Randomly sparsified Richardson iteration: A dimension-independent sparse linear solver
Jonathan Weare, Robert J. Webber
TL;DR
This work introduces randomly sparsified Richardson iteration (RSRI), a dimension-independent sparse linear solver that combines Richardson fixed-point iterations with random sparsification to solve $A x=b$ using at most $m$ nonzeros per update. The authors provide a complete mathematical analysis showing faster-than-Monte Carlo convergence, with explicit bias-variance bounds and conditions under which RSRI converges, even when the solution vector is too large to store densely. The PageRank problem is used as a primary application, where RSRI achieves improved variance decay and demonstrates practical scalability to very large graphs, aided by the pivotal sparsification design. By situating RSRI relative to Monte Carlo methods, SGD, deterministic sparse methods, and fast randomized iteration, the paper establishes a principled framework for sparsified fixed-point solvers with provable performance, including near-optimal triple-norm error behavior and explicit guidelines for choosing sparsity $m$.
Abstract
Recently, a class of algorithms combining classical fixed point iterations with repeated random sparsification of approximate solution vectors has been successfully applied to eigenproblems with matrices as large as $10^{108} \times 10^{108}$. So far, a complete mathematical explanation for their success has proven elusive.
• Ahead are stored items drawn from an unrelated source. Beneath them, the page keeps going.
At the r2SCAN level, LuPd3 [Pm-3m] shows a compression modulus of 149 GPa. According to PBEsol, VCr5RhNi intermetallic [No. 25] has a formation energy from the elements of 0.01 eV atom⁻¹. According to HSE06, RuIrNi4Si6 [Pmm2] has a calculated E_g of 0.00 eV. According to GFN1-xTB (tight binding), Ag7Cu intermetallic [No. 225] has a V/N of 18.4 Å3/atom. At the WC level, MnAu5Ag2 intermetallic [No. 139] shows a D(E) averaged from about 0.2 eV below to about 0.2 eV above E_F of 0.322 states/eV per atom, a degree of spin polarisation around E_F of -11.08 % and a maximum local spin moment of 4.083 μ_B. According to rVV10, Li2Ge2Se3 [No. 12] has a calculated E_g of 0.63 eV. At the MS-PBEl level, rutile VO2 (+3.6% shear strain between [110] and [001]) shows a net magnetic moment μ of 0.33 Bohr magnetons per atom. According to r2SCAN, Ti3W2 intermetallic [No. 166] has a V/N of 16.4 Å3/atom. At the PBEsol level, ZnV2O4 [I41/amd] shows an a of 5.848 Å, a lattice parameter c of 8.394 Å, a mass density of 5.350 g/cm^3, a nearest-neighbor distance averaged over all atoms of 1.953 Å, a d_min(O–first shell) of 1.936 Å and a maximum distance from O to its first-shell neighbors of 2.019 Å. In the lab, ZnV2O4 (I41/amd) shows a = 5.953, c = 8.374 Å (1.8 K, neutron powder diffraction). In the lab, ZnV2O4 (spinel, Fd-3m) shows a density of 5.16 g/cm³ (X-ray density). According to r2SCAN+D3(BJ), tantalum niobium molybdenum sulfide (TaNb2MoS8) [No. 25] (at 0.5 GPa) has a V/N of 18.9 Å3/atom. At the rev-vdW-DF2 level, GeC [No. 44] (on the lattice of SiC) shows a nearest-neighbor distance averaged over all atoms of 1.727 Å and an average first-shell bond length around the Ge site of 1.794 Å. According to HSE06+D3, As2SO2 [No. 5] (+4.5% biaxial strain in the (001) plane) has an electron effective mass of 0.89 m_e.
Within HISS, AlNi2P(010) surface in P2_1/c, no. 14 (10.9 Å thick film) is found to have a theoretical bandgap of 0.00 eV.

Within PBEsol+SOC, VH4O2I2 in C2/m, no. 12 is found to have a theoretical bandgap of 0.72 eV.

Ru4Nb3Ta(110) surface in P4/mmm, no. 123 (8.6 Å thick film) was studied in HSE06 hybrid DFT, where its theoretical bandgap equals 0.00 eV.

Within HSE06 hybrid DFT, Ge2Si(10-10) surface in P-3m1, no. 164 (H-terminated 6.8 Å slab) is found to have a theoretical bandgap of 2.12 eV.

First-principles data

| compound | symmetry | functional | remark | result |
|---|---|---|---|---|
| Cd3Hg2Te5 | R3m | MACE-MPA-0 (machine-learned potential) | without LO-TO splitting | highest-frequency Γ mode without LO–TO splitting 146 cm⁻¹ |
| Hf4 O10 Zr1 | C2/m | MACE-MPA-0 (machine-learned potential) | - | ΔEf -3.62 eV atom⁻¹ |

| crystal | symmetry | case | functional | remark | result | observed |
|---|---|---|---|---|---|---|
| rubidium graphite | P6/mmm | [0001] axis strained uniaxially by +2% | LDA | - | volume 13.2 Å³/atom | - |
| ZrHfGeSiO$_8$ | I$\bar{4}$ | +2.25% [100] uniaxial strain, lateral dimensions fixed | HSE06@PBE | - | computed band gap 5.90 eV | - |
| HfZr3S8 | P-4m2 | - | LDA | - | volume 19.5 Å³/atom | - |
| Ge$_2$Si$_3$ | C2/m | - | PBE | without LO-TO splitting | highest zone-center phonon frequency 485 cm-1 | - |
| SnRbCsBr$_2$Cl$_4$ | I$\bar{4}$m2 | - | PBE | doubtful: the differences between the cells may be largely numerical noise or rounding | mean electron effective mass 0.55 m_e | - |
| Janus SnSSe | - | - | HSE06 | - | computed smallest direct gap 2.053 eV | - |
| CuAs$_2$ | Pnnm | - | PBE | - | lattice constant a 4.744 Å; lattice constant b 6.049 Å; lattice constant c 3.858 Å; density 6.402 g/cm³; mean distance to the nearest neighbour 2.470 Å | CuAs2 (paxite, P21/c): density = 5.97 g/cm³ (calculated from X-ray cell) |
| rubidium aluminate | Fd$\bar{3}$m | +3% biaxial (110) strain at constant perpendicular cell length | PBE | doubtful | hole mass (harmonic mean over directions) 1.577 m_e; energy relative to the unstrained cell 18.80 meV/atom | - |
| Ni$_3$PtGeSi$_3$ | Pm | [100] axis strained uniaxially by +2% | PET-OMAD-S (machine-learned potential) | - | volume 13.0 Å³/atom | - |
| KCsCl$_2$ | R$\bar{3}$m | under 2 GPa pressure | PBE | - | computed smallest direct gap 5.379 eV | - |
| Ba$_2$OI$_2$ | Cmmm | [010] axis strained uniaxially by +2% | PET-MAD-S 1.6 (machine-learned potential) | - | volume 35.1 Å³/atom | - |
| NiCo$_2$Si$_6$ | P$\bar{3}$m1 | under 6 GPa pressure | optB88-vdW | - | density of states within about 0.2 eV of the Fermi level 0.221 states/eV per atom | - |
| AlGaYN$_3$ | Cm | [100] axis strained uniaxially by +1.5% | PBE | - | longest distance from Ga to its first shell of neighbours 2.007 Å; mean transverse strain -0.512 % | - |
| In$_4$Te$_2$SeS | P3m1 | -0.75% (0001) biaxial strain | PBE+D3(BJ) | - | volume 30.8 Å³/atom | - |
| Sc3InO4Se2 | Amm2 | - | PBEsol | - | volume 14.9 Å³/atom | - |
| Nb$_2$CN | P4/mmm | - | LDA (VWN) | - | density of states within about 0.4 eV of the Fermi level 0.430 states/eV per atom | - |
| Zn$_3$Cd$_2$S$_4$Se | R3m | under 0.5 GPa pressure | r2SCAN | - | volume 22.3 Å³/atom | - |
| EuSrO2 | Pm | - | PBE | - | density 6.678 g/cm³; mean distance to the nearest neighbour 2.547 Å; lattice constant a 6.282 Å; lattice constant b 3.622 Å; lattice constant c 8.904 Å; β of the conventional cell 90.01 ° | - |
| Cr$_4$Y$_2$Ba$_6$O$_{15}$ | C2 | - | PBE+U | - | largest spin moment on one atom 2.880 μB | - |
| Cd$_2$Mg$_2$SeTe$_3$ | Cm | [001] axis strained uniaxially by +0.8% | PET-OMAD-S+D3(BJ) (machine-learned potential) | - | energy relative to the unstrained cell 0.198 meV/atom; uniaxial stress, positive in tension 0.256 GPa | - |
| NiFe$_5$O$_8$ | R$\bar{3}$m | +1% biaxial (0001) strain at constant perpendicular cell length | PBE | not the ground state | mean distance to the nearest neighbour 1.973 Å; shortest distance from Fe to its first shell of neighbours 1.932 Å; longest distance from Fe to its first shell of neighbours 2.079 Å | - |
| TiHfSr$_2$O$_6$ | I4/m | [110] axis strained uniaxially by +1% | PBE | - | energy relative to the unstrained cell 0.904 meV/atom; uniaxial stress, positive in tension 2.403 GPa | - |
| SnHfSe$_2$Te$_2$ | - | sheet, in-plane ε$_{xx}$ = ε$_{yy}$ = +1.5% | PBE | doubtful | energy relative to the unstrained cell 3.503 meV/atom | - |
| Ge$_5$SiN$_8$ | F$\bar{4}$3m | [001] axis strained uniaxially by +1% | PBE | - | mean electron effective mass 0.39 m_e | - |
| SnPbSe$_3$ | - | sheet, uniaxial strain of -1.2% in the sheet plane, transverse to the shortest primitive vector | r2SCAN+rVV10 | - | density of states within about 0.2 eV of the Fermi level 0.331 states/eV per atom | - |
| rock-salt SnS | Fm-3m | on the lattice of PbS | PBEsol | - | mean distance to the nearest neighbour 2.950 Å; mean distance from the Sn site to its 6 nearest neighbours 2.950 Å | - |
| Zn$_5$CdO$_6$ | Cm | -3% (010) biaxial strain | PBE | doubtful | energy relative to the unstrained cell 11.75 meV/atom | - |
| MnTa$_4$S$_8$ | P6$_3$/mmc | -1.2% (0001) biaxial strain | PBE | - | lattice constant a 6.603 Å; lattice constant c 12.54 Å; density 7.258 g/cm³; mean distance to the nearest neighbour 2.472 Å; shortest distance from S to its first shell of neighbours 2.452 Å; longest distance from S to its first shell of neighbours 2.488 Å | - |
| cubic Laves phase Pt$_2$Gd | - | - | r2SCAN | doubtful: it includes the strain energy of another functional's geometry | formation energy -1.14 eV/atom | formation enthalpy = -299.9 kJ/mol (powder, direct synthesis calorimetry) |
| ZnPdTi$_2$ | P4/mmm | - | PBE | - | density of states within about 0.2 eV of the Fermi level 1.113 states/eV per atom; mean Fermi velocity 2.521 10⁵ m/s | - |
| silica | C222$_1$ | -4.5% biaxial (100) strain at constant perpendicular cell length | r2SCAN | - | computed smallest direct gap 6.412 eV | unstrained SiO2 (P42/mnm): optical gap = 8.75 eV (single crystal, 290 K, optical absorption threshold) |
| RbLuPI | R3m | at 4 GPa | revPBE | - | mean electron effective mass 0.83 m_e | - |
Computed values

Task: estimate the GGA-PBEsol result for platinum palladium nickel silicide (PtPdNi₂Si₄) (space group Pm, No. 6) (+2.4% biaxial strain in the (010) plane).
Answer: lattice constant a 5.471 Å, lattice constant b 3.318 Å, lattice constant c 5.926 Å, density 8.200 g/cm³, mean distance to the nearest neighbour 2.335 Å and shortest distance from Si to its first shell of neighbours 2.306 Å

Q: What does GGA-PBE give for Hf₂S₃O (space group P2₁, No. 4) (-0.8% biaxial strain in the (100) plane)?
A: The lattice constant a is 5.896 Å, the lattice constant b is 5.935 Å, the lattice constant c is 6.548 Å, the density is 6.832 g/cm³, the mean distance to the nearest neighbour is 2.296 Å and the shortest distance from O to its first shell of neighbours is 2.102 Å.

Q: What does GGA-PBE give for TaLaP₂Cl₂ (space group R3̄m, No. 166) (at 2 GPa)?
A: The lattice constant a is 4.706 Å, the lattice constant c is 21.14 Å, the density is 5.560 g/cm³, the mean distance to the nearest neighbour is 2.591 Å, the shortest distance from La to its first shell of neighbours is 2.951 Å and the longest distance from La to its first shell of neighbours is 3.197 Å.

Task: estimate the GGA-PBEsol result for Sn2GeSiO8 (space group P2/m) (-3% biaxial strain in the (001) plane).
Answer: lattice constant a 4.408 Å, lattice constant b 2.919 Å, lattice constant c 9.424 Å, density 6.384 g/cm³, mean distance to the nearest neighbour 1.874 Å and shortest distance from Ge to its first shell of neighbours 1.896 Å

Q: What does GGA-PBE give for Ca2CrO4 (space group I4/mmm) (+1.5% biaxial strain in the (001) plane)?
A: The lattice constant a is 3.771 Å, the lattice constant c is 11.95 Å, the density is 3.834 g/cm³, the mean distance to the nearest neighbour is 2.015 Å, the shortest distance from Ca to its first shell of neighbours is 2.262 Å and the longest distance from Ca to its first shell of neighbours is 2.262 Å.

Task: estimate the GGA-PBEsol result for tantalum niobium phosphide (TaNb₂P₃) (space group Imm2, No. 44).
Answer: lattice constant a 3.314 Å, lattice constant b 3.315 Å, lattice constant c 33.90 Å, density 8.198 g/cm³, mean distance to the nearest neighbour 2.516 Å and shortest distance from P to its first shell of neighbours 2.513 Å

Q: What does r²SCAN give for Ti2NbVN4 (space group Pmmm)?
A: The lattice constant a is 3.001 Å, the lattice constant b is 4.269 Å, the lattice constant c is 6.022 Å, the density is 6.362 g/cm³, the mean distance to the nearest neighbour is 2.095 Å and the shortest distance from N to its first shell of neighbours is 2.076 Å.

Q: What does GGA-PBE give for CdZn5S5Se (space group P3m1)?
A: The lattice constant a is 3.930 Å, the lattice constant c is 19.39 Å, the density is 4.345 g/cm³, the mean distance to the nearest neighbour is 2.380 Å, the shortest distance from Se to its first shell of neighbours is 2.442 Å and the longest distance from Se to its first shell of neighbours is 2.475 Å.

Q: What does GGA-PBEsol give for CoFe (space group Pm-3m) (+1% uniaxial strain along [111])?
A: The lattice constant a is 2.802 Å, the density is 8.661 g/cm³, the mean distance to the nearest neighbour is 2.420 Å, the shortest distance from Co to its first shell of neighbours is 2.420 Å, the longest distance from Co to its first shell of neighbours is 2.447 Å and the mean transverse strain is -0.224 %.
When unstrained CoFe (CsCl type, Pm-3m) is measured, a = 2.857 Å. When unstrained CoFe (wairauite, Pm-3m) is measured, the density is 8.23 g/cm³ (calculated from X-ray cell).

Q: What does GGA-PBE give for lanthanum manganese germanide (LaMn₂Ge₂) (space group I4/mmm, No. 139)?
A: The lattice constant a is 4.056 Å, the lattice constant c is 11.13 Å, the density is 7.150 g/cm³, the mean distance to the nearest neighbour is 2.597 Å, the shortest distance from La to its first shell of neighbours is 3.197 Å and the longest distance from La to its first shell of neighbours is 3.443 Å.
When it is measured, a = 4.204, c = 10.996 Å.

Task: estimate the PBE+D3(BJ) result for ScNbPTe2 (space group R3m).
Answer: lattice constant a 3.656 Å, lattice constant c 28.84 Å, density 6.326 g/cm³ and mean distance to the nearest neighbour 2.657 Å

Q: What does r2SCAN+rVV10 give for zinc cadmium lead oxide (ZnCdPbO₃) (space group P4mm, No. 99)?
A: The lattice constant a is 4.047 Å, the lattice constant c is 11.56 Å, the density is 7.594 g/cm³ and the mean distance to the nearest neighbour is 2.153 Å.

Q: What does GGA-PBEsol give for 24R-SiC (space group R3m) (+2% biaxial strain in the (0001) plane)?
A: The lattice constant a is 3.143 Å, the lattice constant c is 60.20 Å, the density is 3.103 g/cm³, the mean distance to the nearest neighbour is 1.894 Å, the shortest distance from Si to its first shell of neighbours is 1.892 Å and the longest distance from Si to its first shell of neighbours is 1.917 Å.
Experimentally, unstrained SiC (27R, R3m) has a = 3.08, c = 68 Å. Experimentally, unstrained SiC (phase not stated) has a density of 3.17 g/cm³ (293 K).

Q: What does GGA-PBEsol give for zirconium nickel germanide (ZrNiGe₂) (space group Pmn2₁, No. 31) (-2% biaxial strain in the (010) plane)?
A: The lattice constant a is 3.827 Å, the lattice constant b is 6.092 Å, the lattice constant c is 5.320 Å, the density is 7.904 g/cm³, the mean distance to the nearest neighbour is 2.452 Å and the shortest distance from Zr to its first shell of neighbours is 2.650 Å.

Q: What does GGA-PBEsol give for L10 FeNi (space group P4/mmm, No. 123) (+2% uniaxial strain along [001])?
A: The lattice constant a is 2.454 Å, the lattice constant c is 3.595 Å, the density is 8.782 g/cm³, the mean distance to the nearest neighbour is 2.454 Å, the shortest distance from Ni to its first shell of neighbours is 2.454 Å and the longest distance from Ni to its first shell of neighbours is 2.499 Å.
Measurements on unstrained FeNi (tetrataenite, P4/mmm) find a = 2.533, c = 3.582 Å (X-ray diffraction) and a density of 8.28 g/cm³.

Task: estimate the r2SCAN+D3(BJ) result for WMo3STe7 (space group Pm).
Answer: lattice constant a 6.190 Å, lattice constant b 3.456 Å, lattice constant c 13.94 Å, density 7.784 g/cm³, mean distance to the nearest neighbour 2.680 Å and β of the conventional cell 91.61 °

Q: What does GGA-PBE give for ZnCdSSe (space group Pmm2, No. 25) (+1% biaxial strain in the (010) plane)?
A: The lattice constant a is 4.115 Å, the lattice constant b is 4.090 Å, the lattice constant c is 5.945 Å, the density is 4.793 g/cm³, the mean distance to the nearest neighbour is 2.474 Å and the shortest distance from Se to its first shell of neighbours is 2.490 Å.

Task: estimate the GGA-PBEsol result for rhombohedral Sb.
Answer: lattice constant a 4.325 Å, lattice constant c 11.04 Å, density 6.784 g/cm³, mean distance to the nearest neighbour 2.933 Å, shortest distance from Sb to its first shell of neighbours 2.933 Å and longest distance from Sb to its first shell of neighbours 3.289 Å
Measurements on Sb (R-3m) find a = 4.301, c = 11.222 Å (A7) and a density of 6.69 g/cm³ (hexagonal, 293 K).

Task: estimate the GGA-PBEsol result for Sr2HfTiO6 (space group P4/mmm) (-2.4% biaxial strain in the (001) plane).
Answer: lattice constant a 5.505 Å, lattice constant c 4.070 Å, density 6.700 g/cm³, mean distance to the nearest neighbour 2.103 Å, shortest distance from Ti to its first shell of neighbours 1.891 Å and longest distance from Ti to its first shell of neighbours 2.035 Å

Q: What does GGA-PBEsol give for a 2D slab of magnesium cadmium chloride (MgCdCl₄) (+1% uniaxial strain in its plane, at right angles to a shortest lattice vector)?
A: The lattice constant a is 3.691 Å, the lattice constant b is 6.508 Å, the mean distance to the nearest neighbour is 2.533 Å, the height between the outermost atoms is 2.837 Å, the shortest distance from Cl to its first shell of neighbours is 2.518 Å and the longest distance from Cl to its first shell of neighbours is 2.636 Å.

Task: estimate the GGA-PBE result for HfGeSi₂O₈ (space group Pmmm, No. 47) (+3.6% uniaxial strain along [100]).
Answer: lattice constant a 2.984 Å, lattice constant b 6.325 Å, lattice constant c 6.282 Å, density 6.096 g/cm³, mean distance to the nearest neighbour 1.870 Å and shortest distance from Ge to its first shell of neighbours 1.810 Å

Task: estimate the GGA-PBEsol result for CdZn₂Sn intermetallic (space group F4̄3m, No. 216).
Answer: lattice constant a 6.819 Å, density 7.582 g/cm³ and mean distance to the nearest neighbour 2.953 Å

Task: estimate the GGA-PBEsol result for a 2D slab of GeSb₂Se₂Te₂.
Answer: lattice constant a 4.064 Å, mean distance to the nearest neighbour 2.845 Å, height between the outermost atoms 10.63 Å, shortest distance from Te to its first shell of neighbours 2.954 Å and longest distance from Te to its first shell of neighbours 3.126 Å

Q: What does GGA-PBEsol give for scandium bismuth iron oxide (ScBi₂FeO₆) (space group R3, No. 146) (-1% biaxial strain in the (0001) plane)?
A: The lattice constant a is 5.587 Å, the lattice constant c is 14.20 Å, the density is 7.977 g/cm³, the mean distance to the nearest neighbour is 2.054 Å, the shortest distance from O to its first shell of neighbours is 1.948 Å and the longest distance from O to its first shell of neighbours is 2.458 Å.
| formula | space group | method | result |
|---|---|---|---|
| K2PH2 | Cm | DFT-PBEsol | density 1.65 g/cm³ |
| RbCoF4 | P4/mbm | DFT-r2SCAN | density 4.06 g/cm³; energy above competing phases -18 meV/atom; cohesive energy 4.03 eV/atom |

Fe₄Rh₃Pt (Pmma); r²SCAN; plasma frequency: 4.69 eV; rms Fermi velocity: 3.78 ×10⁵ m/s; resistivity times mean free path: 13.3 ×10⁻¹⁶ Ω m²; lowest plasma frequency: 4.50 eV; highest plasma frequency: 4.86 eV; resistivity times mean free path along best axis: 11.1 ×10⁻¹⁶ Ω m²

First-principles data

monoclinic Ge5 Si1 Zr6 (space group C2, No. 5) by DFT (r2SCAN) -> E_f -0.88 eV per atom
InNbP2O8 (space group C2/m), at 9 GPa by EV93 -> lowest photon energy hν with α ≥ 10 μm⁻¹ 1.167 eV, RI at 193 nm 1.725, extinction coefficient k at 193 nm 0.779
tetragonal Mn4 Ta5 W1 (space group P4/mmm, No. 123), at 12 GPa by rMS-RPBEl -> D(E) averaged from about 0.2 eV below to about 0.2 eV above EF 0.486 states/eV per atom
monoclinic Fe2 Pd5 Pt2 (space group C2/m, No. 12), spins alternating (110) planes by DFT (r2SCAN) -> total magnetic moment per atom 0.00 Bohr magnetons per atom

The family of methods has not yet been extended to the important case of linear system solves. In this paper we propose a new scheme based on repeated random sparsification that is capable of solving sparse linear systems in arbitrarily high dimensions. We provide a complete mathematical analysis of this new algorithm. Our analysis establishes a faster-than-Monte Carlo convergence rate and justifies use of the scheme even when the solution vector itself is too large to store.